Prospects seemed dreary for young Caroline Herschel when her father said that, since she lacked either beauty or wealth, she could forget marriage. Apparently all that remained for her was a life of dull drudgery as an unpaid housekeeper in Hanover. But escape came when she was 22, thanks to her elder brother William, who had deserted from the Hanoverian army and set up home in England (then sharing the same royal family) and was now a musician in fashionable Bath. Happier here, though still housekeeping, Caroline began training as a singer, and she also found herself drawn to William’s new enthusiasm: amateur astronomy.
At first she helped her brother with casting, grinding and polishing the reflecting mirrors for his ever bigger and better telescopes. Caroline recorded his observations and calculated star positions for him. Then nine years later, William made his biggest discovery: a new planet, the seventh member of the family (including Earth) moving around the Sun.
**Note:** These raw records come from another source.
Trigonal Ta2HfGe3C6 from first principles

This crystal was built from Ta2TiSi3C6 (P3m1; itself made from SiC by substitution) by replacing Si by Ge, then replacing Ti by Hf.

r2SCAN: meta-GGA DFT (our DFT code), gave the structure
HSE06: hybrid DFT (our DFT code), relaxed for itself
PBEsol: plane-wave DFT (our DFT code), relaxed for itself

Computing times, on virtual CPUs of a shared AMD EPYC server
Method | k-points | One run
r2SCAN (our DFT code) | 11×11×2 | 76 s on 1 CPU
PBEsol (our DFT code) | 11×11×2 | 46 s on 1 CPU
MGGAC (VASP) | 11×11×2 | not given
SCAN (VASP) | 11×11×2 | not given
HSE06 (our DFT code) | 10×10×2 | 61 s on 6 CPUs
HISS (our DFT code) | 10×10×2 | 68 s on 6 CPUs
One run is the wall time to compute the 12-atom cell from scratch, at fixed geometry with those k-points, plus any analysis of its bands, orbitals and charges, which differs between methods.

The formation energy's elemental references include diamond-cubic C. HSE06 tends to make a metal's bands too wide and its moments too large, so a GGA is often nearer to measurement. The density of states is a broadened average over interpolated bands, and can be 20% or more from the value at the Fermi level itself.

Property | r2SCAN | HSE06 | PBEsol
Formation energy (eV/atom) | 0.174 | 0.251 | 0.285
Volume per atom (Å³) | 13.41 | 13.37 | 13.27
Bulk modulus (GPa) | 180 | n/a | 179
Density of states within 0.4 eV of E_F (states/eV per atom) | 0.28 | 0.25 | 0.30
Shear modulus (GPa) | 79 | n/a | 69
Debye temperature from elasticity (K) | 426 | n/a | 398

It has no band gap in r2SCAN. It has none in HSE06 or HISS either.

At 0 K, PBEsol finds no imaginary vibration at the zone centre, though the machine-learned potential MACE-MPA-0 finds a vibration that is very soft or unstable. In r2SCAN it is unstable against its elements.

The crystal is trigonal (P3m1). Its primitive cell in POSCAR format:
Ta2HfGe3C6
1.0
0 -2.8779 1.6616
0 2.8779 1.6616
-16.8253 0 0
C Ge Hf Ta
6 3 1 2
Direct
0.3333 0.6667 0.8818
0.3333 0.6667 0.3718
0.6667 0.3333 0.7124
0 0 0.2148
0 0 0.529
0.6667 0.3333 0.0405
0 0 0.3359
0.3333 0.6667 0.4934
0.3333 0.6667 0.0024
0 0 0.6627
0.6667 0.3333 0.8335
0.6667 0.3333 0.168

Computed properties of Cr3W4CN6 (P3m1)

The starting structure is that of WN (P-6m2), with 1/7 of the N replaced by C and 3/7 of the W replaced by Cr in one ordered arrangement.

Structure relaxed by PBEsol in a DFT program. Also run on that structure: the hybrid HSE06. Relaxed separately: the machine-learned potential PET-OMat-S and r2SCAN.

Computing times, on virtual CPUs of a shared AMD EPYC server
Method | k-points | One run
PBEsol | 13×13×2 | 62 s on 1 CPU
r2SCAN | 13×13×2 | 65 s on 1 CPU
HSE06 | 12×12×2 | 2.3 min on 6 CPUs
PET-OMat-S | n/a | under 1 s on 1 CPU
PBEsol+DMFT (w2dynamics) | 18×18×2 | not given
One run is the wall time to compute the 14-atom cell from scratch, at fixed geometry with those k-points, plus any analysis of its bands, orbitals and charges, which differs between methods. DMFT's k-points and times are for primitive cells, which can have fewer atoms, and one run covers its bands and all the iterations of its loop.

The properties listed below are for a state with no moment on Cr. The formation energy's elemental references include diamond-cubic C. HSE06 tends to make a metal's bands too wide and its moments too large, so a GGA is often nearer to measurement. The density of states is a broadened average over interpolated bands, and can be 20% or more from the value at the Fermi level itself.

The crystal is trigonal (P3m1). Its primitive cell in POSCAR format:
Cr3W4CN6
1.0
2.797 0 0
-1.3985 2.4223 0
0 0 19.0673
C N Cr W
1 6 3 4
Direct
0 0 0.4414
0 0 0.9906
0 0 0.1392
0 0 0.2918
0 0 0.5748
0 0 0.7088
0 0 0.8534
0.3333 0.6667 0.5084
0.3333 0.6667 0.6399
0.3333 0.6667 0.9232
0.3333 0.6667 0.0636
0.3333 0.6667 0.2158
0.3333 0.6667 0.3676
0.3333 0.6667 0.7814

Property | Method and value
Formation energy (eV/atom) | PBEsol gives −0.421, PET-OMat-S gives −0.348, r2SCAN gives −0.271
Bulk modulus (GPa) | r2SCAN gives 375
Density of states within 0.4 eV of E_F (states/eV per atom) | PBEsol gives 0.62, r2SCAN gives 0.65, HSE06 gives 0.52
Shear modulus (GPa) | r2SCAN gives 204

At 0 K, PBEsol finds no imaginary vibration at the zone centre, though PET-OMat-S finds it unstable against strain.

Astutely, William named the new planet Georgium Sidus after George III, but Uranus was more popular and is the name that has remained.
William Herschel quickly became famous, gaining scientific honours and the King’s keen interest. He was appointed ‘Royal Astronomer’ with a salary that allowed him to abandon music as a career, and with Caroline’s help he made telescopes which sold for high prices. They moved house, close to the royal family at Windsor, and within a few years Caroline became a competent astronomer in her own right, discovering eight new comets and three new nebulae. She was officially appointed assistant royal astronomer and paid a salary. Although not the first woman to pursue astronomy, Herschel was the first to be an active and successful researcher, to hold a paid post in astronomy, and to receive honours for her work (including the Gold Medal of the Royal Astronomical Society in 1828). She even became a member of two scientific societies in a period when the admission of women was almost unknown.
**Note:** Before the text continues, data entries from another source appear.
Computed properties of Ni2AlB2 (Cmmm)

Ni2AlB2 was derived from Fe2AlB2 (Cmmm) by replacing Fe by Ni.

Structure relaxed by PBEsol in the program VASP. Also run on that structure: the hybrid HSE06 (VASP). Relaxed separately: the machine-learned potential MACE-MPA-0.

Computing times, on virtual CPUs of a shared Intel Xeon server
Method | k-points | One run
PBEsol (VASP) | 14×13×13 | not given
r2SCAN (Quantum ESPRESSO) | 14×13×13 | 4.7 min on 12 CPUs
TM (VASP) | 14×13×13 | not given
HSE06 (VASP) | 12×10×10 | not given
RPA@PBEsol (VASP) | n/a | not given
MACE-MPA-0 | n/a | under 1 s on 1 CPU
One run is the wall time to compute the 5-atom cell from scratch, at fixed geometry with those k-points, plus any analysis of its bands, orbitals and charges, which differs between methods. HSE06 (VASP) takes its exact exchange from every second k-point along each axis. The RPA's time for a cell covers about twenty starts of its program, on the primitive cell and several k-meshes, which count as one run.

The properties listed below are for a state with no moment on Ni. HSE06 tends to make a metal's bands too wide and its moments too large, so a GGA is often nearer to measurement. The density of states is a broadened average over interpolated bands, and can be 20% or more from the value at the Fermi level itself.

{"space_group": "Cmmm (No. 65)", "abc_angstrom": [2.972, 11.028, 2.773], "angles": [90, 90, 90], "sites": [["B", "4j", 0, 0.2908, 0.5], ["Al", "2c", 0, 0.5, 0.5], ["Ni", "4i", 0, 0.1417, 0]]}

Property | PBEsol | HSE06 | MACE-MPA-0
Formation energy (eV/atom) | −0.271 | n/a | −0.214
Volume per atom (Å³) | 9.09 | n/a | 9.27
Bulk modulus (GPa) | 210 | n/a | 190
Density of states at E_F (states/eV per atom) | 0.24 | 0.16 | n/a
Shear modulus (GPa) | 91 | n/a | 63
Debye temperature from elasticity (K) | 620 | n/a | 517
Highest phonon at Γ (cm⁻¹) | 890 | n/a | 820

It has no band gap in PBEsol, and the states at the Fermi level are mainly Ni d. It has none in HSE06 either.

At 0 K, PBEsol finds no imaginary vibration at the zone centre, though MACE-MPA-0 finds a vibration that is very soft or unstable. The RPA's numerical error is about 5 meV per atom in a crystal with a clear gap and 15 in one without (40 in a magnetic metal), or at times three times that, so it doesn't resolve smaller differences. Its formation energies count from magnetic elements whose own energies can be 0.1 to 0.2 eV per atom off. In RPA@PBEsol (VASP), at the PBEsol geometry and so with some strain energy, this crystal's formation energy from the elements is −0.164 eV/atom.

William died in 1822. With his sister’s unstinting help he had founded deep-sky astronomy, discovered a new planet, the Sun’s motion through space, and the true nature of the Milky Way as a galaxy which included the solar system towards its centre. After her brother’s death, Caroline, now in her seventies, returned to Hanover. She had helped shape the career of her favourite and talented nephew John (William’s son) and lived long enough to see him become Britain’s leading scientist. She died in 1848 aged 98.